Nancy Pelosi is not perfect. But she is bold and passionate and I believe committed to ending this war; and committed to stripping the Bush administration and its agents-of-destruction of the power to continue to wage this war with a blank check and the empty threat that disagreeing with staying the course in Iraq is not supportive of our troops.
As far as I can remember, she was among the first, if not the first congressperson, to say that the president was incompetent on network television in the aftermath of Katrina. And when she backed Jack Murtha to be elected to House Majority Leader I believe she did that because she felt she needed to take a stand with the one man who went out there alone to say this war is wrong and that the Bush administration had lost it's way -- even though she likely knew that he wouldn't have enough votes in the House. She led by doing what she thought was right even if it meant she was going to lose and even be momentarily weakened by not wining her first battle as Speaker.

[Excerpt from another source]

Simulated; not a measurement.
{"film": "Ru", "face": "Ru(0001)", "precursor": "Ru(MeCp)2", "co_reactants": ["CH3OH"], "abbreviations": {"MeCpH": "1-methylcyclopentadiene, C6H8", "MeCp": "methylcyclopentadienyl, C6H7"}, "about": "A calculated cycle of thermal atomic layer deposition (ALD), in growth on one face of the film itself, so it says nothing of nucleation on another material. Its values are calculated, and use a measurement only where they say so. The precursor and the process may never have been tried, and volatility wasn't calculated. * marks an adsorbed species, (g) a gas and (s) a solid. Formulas show which atoms are joined, and no multiple bonds.", "caveat": "In rev-vdW-DF2's tests of this slab with Cl, CO and an adatom, a finer k-mesh than the energies' moved an energy of adsorption by up to 0.01 eV (0.5%), a wider cell (where the site was the same) by 0.01 eV (0.6%), and more held layers by 0.07 eV (3.3%), where the percentages are of those energies' mean size.", "series": ["Thermal ALD on Ru(0001) with CH3OH, in which the metal's precursor changes", "Thermal ALD on Ru(0001) from Ru(MeCp)2, in which the co-reactant changes", "Thermal ALD from Ru(MeCp)2 and CH3OH, in which the film or its face changes"], "conditions": "Ru(MeCp)2 at 10 Pa for 2 s, then CH3OH at 100 Pa for 10 s, each followed by 5 s in vacuum.", "method": {"slab": "The slab was cut from the crystal at rev-vdW-DF2's lattice (a = 2.711, c = 4.276 Å), and is 6.4 Å thick, with its lowest 50% of atoms held.", "dft": "Plane-wave PAW DFT in our DFT code. Each adsorbed fragment and each step was calculated alone on a slab about 11 to 14 Å wide. Learned potentials proposed poses and paths, and rev-vdW-DF2 gave the structures and the adsorbates' harmonic vibrations. r²SCAN+rVV10, optB88-vdW and RPBE are single points on those. optB88-vdW is close kin to rev-vdW-DF2, so their agreement shows little. RPBE has no dispersion, and can leave a molecule unbound on those structures, which acts as a false barrier to its landing, so its kinetics means little for bulky precursors.", "network": "The steps were listed by rule: the loss of each ligand, the scissions of small fragments, chosen transfers of H and of ligands, and the ways to volatile products. A step outside that list may be faster. A metal complex or silane that any of our cycles doses is taken only in the pose in which it lands, even where a step makes it on the face. Some have a form that is lower by 0.2 to about 2 eV, so such a step can be far too slow. A larger ligand breaks down only by the one or two routes that a rough search with the learned potential PET-MAD found easiest, and takes H in one order. That choice matters: for one Ru precursor, adding other cycles' carbon fragments cut the growth 7 to 600 times, and the precursor's own deposition thousands of times.", "rates": "Harmonic transition-state theory, on the adsorbates' own modes less a saddle's lowest, with those under 50 cm⁻¹ raised to that, and ideal gases with their full entropy. There's no tunnelling, and equivalent paths count once. Diffusion and a molecule's landing in its adsorbed state are assumed to have no barrier. An atom joins or leaves a solid, with no barrier, as a bare adatom. On a flat face a lone one usually lies well above the solid, so the last ligand may leave more easily at a real step or island. A metal atom can also do so with one of the face's O, as at a kink, and in a further run with one halogen. Either can give etching, which may or may not be real. Where DFT's layers of a compound film's own elements, or of Al or Zn, gather into islands, atoms also pass straight between those and the solids, which can speed etching as well as growth, though a step's values are a lone adatom's. Other atoms first have to leave theirs.", "simulation": "Our own mean-field rate equations, with 15 sites a nm² and nothing fitted to measurements, ran from the clean face until the cycles repeated, or for 20 to 100 cycles. A longer run, or shorter time steps, can change an outcome, even one that isn't marked as still changing. By-products never return, one with a metal, Si or B but no C or H leaves no faster than its vapour pressure in that functional allows (where it isn't also a reactant, and the calculated solids and 100 Pa of O2 can make it up; RPBE's is often many powers of ten above the others', and can give false etching), and the face keeps its structure. In a cycle, residues stay on top and block the face, and a solid that their chemical potentials favour is only noted. The precursor was also run by itself, on the steps that all its cycles on this face share, and once more with its metal's carbides, nitrides, oxides and phosphides free to grow and one atomic layer of the film within reach. Any carbon of its own can also become graphite, with no barrier, in a third such run, and in no other. No other solid has a surface of its own, so the model can miss the growth of an oxide that ends a real window.", "crowding": "A fragment's binding weakens as in DFT's layers of it, or of one with the same two or more atoms other than H, and steeply beyond the densest, which a small cell can make too sharp for a large ligand. Any other, and NH3, is raised by the layer's spreading pressure times its van der Waals footprint, and if it's volatile by at most its binding. A gas with a calculated vapour pressure counts as volatile above 1e-4 Pa, a sharp switch that can itself set an onset. A metal complex's saddle is raised as its reactants are, and any other by the mean of its two sides. There are no hydrogen bonds between unlike species, so NH3 and H2O are hindered too much. In 267 of our rev-vdW-DF2 calculations of a fragment or a saddle in a layer of another, made after this rule was chosen, the mean rise was 0.60 eV, and 0.93 eV by this rule, whose mean error was 0.45 eV (68% of the rises' mean size). 67% of those layers were of O, H, NH or Cp, and 89% on pure metals. A full layer can jam, since a step's products need their whole size in it, which can give a false lack of growth. Growth can be very sensitive to those sizes: making one residue 7% smaller cut one cycle's a hundredfold, and giving fragments that differ only in H their own sizes, in place of one, moved some onsets by over 200 K, in several functionals alike. The model also assumes that H crowds only H, that bare metal atoms crowd only each other, that a co-reactant's own O, N, halogen, Si, B, Al or Zn species crowd only each other (but for O beside a halide or oxide precursor), and that all the rest crowd each other. In DFT's layers those groups do crowd each other. The assumption stands in for a real layer's defects and for reactions on top of it, so the groups' amounts can add up to more than a real face holds. One further run has a single group."}, "checks_against_measurements": ["This model missed our pass mark against published processes (70% of each outcome right, and temperatures within 50 K, better than guessing their median and 75% in order). So did an earlier version, whose cases guided its changes. It ran at its own doses, on flat faces, and is fitted to no case, but wasn't built blind to any. Growth counted, self-limited or not, at any temperature that the paper tried, unless one foreign solid stayed favoured. The figures are rev-vdW-DF2's. Its new cases are too few for a pass. Of 6 processes that grew the metal, it grew it in 3, but all of those are just old cases with one more dose. In 6 that grew an oxide or a nitride, it grew no metal, but nothing else either. For 7 precursors, its temperatures of decomposition were a mean 226 K from the published ones (43% of the absolute temperature; +162 K with its sign), or 123 K (24%; +37 K) if their carbon can become graphite, against 85 K for guessing their median. Many of the published ones are only upper bounds, and one is disputed. On the old cases, which are no test of the changes, it grew the metal in 19 of the 24 that did (RPBE in 4, and rev-vdW-DF2 in 1 if every adsorbate crowds every other), and wrongly in 3 of the 11 that didn't. It was off by 78 K (16%; +58 K) in 18 lowest reported temperatures of growth, against 47 K for guessing, and by 267 K (50%; +255 K) in 8 of decomposition, or 126 K (24%; +37 K) with graphite, against 86 K. Temperatures outside 50 to 650 °C count as those ends, and without graphite 9 of the 15 precursors didn't decompose below 650 °C. Most of the processes that grew the metal burn the ligands of Ru, Rh or Ir, and none confirms the model's growth from a chloride, or of a silicide or an aluminide.", "Against the tabulated enthalpies of 26 whole reactions of 12 precursors (halides, carbonyls and RuO₄), for each molecule of precursor, the mean absolute error was 1.57 eV (47% of the mean size) in rev-vdW-DF2, 1.59 (47%) in r²SCAN+rVV10, 1.94 (57%) in optB88-vdW and 1.76 (52%) in RPBE. Every one was too far uphill in every method, so the methods' spread doesn't show this error. VASP repeated three of them in all but RPBE, and was a further 0.05 to 0.36 eV uphill (2% to 13% of the error). In rev-vdW-DF2, 93 differences between them of over 0.3 eV (5.1 on average) were 15% off, and 95% had the right sign. So rev-vdW-DF2 missed our pass mark (0.5 eV and 15%). For 3 that burn two precursors' ligands, the mean absolute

Oh yeah, and Nancy Pelosi is not just the Congresswoman from the 8th District. She is the first woman Speaker of the House. And I would argue strongly that she has proven she is worth fighting for and with. I would argue that she does want this administration to be held accountable. And that your running against her in 2008 will siphon off time and energy campaigning against you that will be better spent fighting in Washington against this war, for our environment, against spying on ordinary Americans and for the education of our children and for the countless other issues in desperate need of her full attention.
And as long as I am at it, I would also say that you marginalize your own voice and your own power by picking this fight -- because I am sure you know that you will be attacked from all sides as a left-wing crazy who has lost her way, and Cindy, that is the real tragedy in all of this. Because you have already achieved more than any politician could ever accomplish. With your one simple question two long summers ago from a ditch on the side of the road, you were able to turn that ditch into a mountaintop from which we all heard your voice and in an instant you shifted the national conversation. No one else has done that.
So why not use that power to help Nancy Pelosi find her mountaintop. I believe she has earned that and that you have earned the right to help show her how to climb it.